Thursday, May 07, 2009

Spot the difference


Prime Minister Gordon Brown and President Barack Obama have both committed through the G-20 process to tackling tax avoidance and evasion. But which one is the more serious about taking practical steps in this direction?

Clues:

Staff cuts at HMR&C have led to the shedding of 20,000 tax officers in recent years, and accounting firms are already complaining about declining service standards due to understaffing - see here. Further staff cuts have already been announced and service standards are expected to decline further. Hard to see how this will lead to a strengthening of anti-avoidance/evasion effort.

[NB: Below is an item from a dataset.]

{"r²SCAN": 2.6, "HSE06": 2.8, "DD-PBE0": 2.8, "HISS": 2.4, "HSE06, relaxed": 2.6}, "range_in_decades": 0.5, "H's_rate_over_D's": 3.3}, "400 °C": {"prefactor_THz": 2.0, "log10_of_the_rate_per_second": {"r²SCAN": 4.6, "HSE06": 4.7, "DD-PBE0": 4.7, "HISS": 4.3, "HSE06, relaxed": 4.5}, "range_in_decades": 0.4, "H's_rate_over_D's": 2.6}}}, {"hop": "the proton moves to another O", "saddles_on_the_way": 4, "H_moves_Å": [3.18], "film's_change": {"furthest_move": "O by 1.26 Å", "move_over_0.5_Å": "12 O, 2 Zn, 2 In and 1 Ga", "bonds_broken": "5 In–O, 1 Ga–O and 5 Zn–O", "bonds_made": "2 In–O and 5 Zn–O"}, "saddle": {"its_unstable_mode_moves_most": "H", "hydrogen": [{"nearest_O_Å": 1.212, "next_O_Å": 1.24, "between_those_O_Å": 2.39, "nearest_O's_metals": "Zn at 1.94 Å (4 O), In at 2.19 Å (5 O), In at 2.23 Å (5 O)", "Bader_charge_e": 0.58}], "atoms_within_3.5_Å_of_the_moving_H_xyz": "H 0.00 0.00 0.00; O 0.38 0.13 -1.14; O -0.18 0.35 1.17; In 1.42 1.53 0.25; Zn -2.20 0.66 0.63; O -2.10 -1.14 0.02; In -0.46 -2.38 0.03; Zn -1.14 1.02 -1.96; O 1.47 -2.25 -0.59; Zn -0.69 -0.90 2.62; In 1.58 -1.19 -2.42; O 3.12 0.38 0.39; O -2.24 2.12 -0.88", "imaginary_wavenumber_cm⁻¹": 1047}, "end": {"hydrogen_is": "a hydroxyl", "hydrogen": [{"nearest_O_Å": 0.976, "next_O_Å": 1.99, "between_those_O_Å": 2.93, "nearest_O's_metals": "Zn at 2.02 Å (4 O), In at 2.23 Å (5 O), In at 2.24 Å (5 O)", "Bader_charge_e": 0.58}]}, "end_over_the_start_eV": {"r²SCAN": 0.62, "HSE06": 0.48, "DD-PBE0": 0.46, "HISS": 0.31, "HSE06, relaxed": 0.51}, "barrier_eV": {"r²SCAN": 1.13, "HSE06": 0.98, "DD-PBE0": 0.98, "HISS": 0.88, "HSE06, relaxed": 1.02}, "barrier's_range_across_methods": {"eV": 0.25, "percent_of_their_mean": 25}, "zero-point_change_eV": -0.03, "rates": {"100 °C": {"prefactor_THz": 0.81, "log10_of_the_rate_per_second": {"r²SCAN": -3.4, "HSE06": -1.4, "DD-PBE0": -1.3, "HISS": 0.0, "HSE06, relaxed": -1.8}, "range_in_decades": 3.4, "H's_rate_over_D's": 5.3}, "250 °C": {"prefactor_THz": 0.28, "log10_of_the_rate_per_second": {"r²SCAN": 0.6, "HSE06": 2.0, "DD-PBE0": 2.0, "HISS": 2.9, "HSE06, relaxed": 1.7}, "range_in_decades": 2.4, "H's_rate_over_D's": 3.2}, "400 °C": {"prefactor_THz": 0.16, "log10_of_the_rate_per_second": {"r²SCAN": 2.7, "HSE06": 3.9, "DD-PBE0": 3.9, "HISS": 4.6, "HSE06, relaxed": 3.6}, "range_in_decades": 1.9, "H's_rate_over_D's": 2.5}}}, {"hop": "the proton moves to another O", "saddles_on_the_way": 4, "H_moves_Å": [4.75], "film's_change": {"furthest_move": "O by 1.26 Å", "move_over_0.5_Å": "11 O, 3 Zn, 2 In and 1 Ga", "bonds_broken": "4 In–O, 1 Ga–O and 5 Zn–O", "bonds_made": "2 In–O and 6 Zn–O"}, "saddle":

On the other hand, the crack down on tax havens announced in Washington on 4th May 2009 included the following specific proposal:

3. Hire Nearly 800 New IRS Staff to Increase International Enforcement: As part of the President's budget, the IRS would be provided with funds to support the hiring of nearly 800 new employees devoted specifically to international enforcement. The funding would allow the IRS to hire new agents, economists, lawyers and specialists, increasing the IRS' ability to crack down on offshore tax avoidance and evasion, including through transfer pricing and financial products and transactions such as purported securities loans. According to estimates by the IRS, every additional dollar invested in enforcement in recent years has yielded about four dollars in added tax revenues.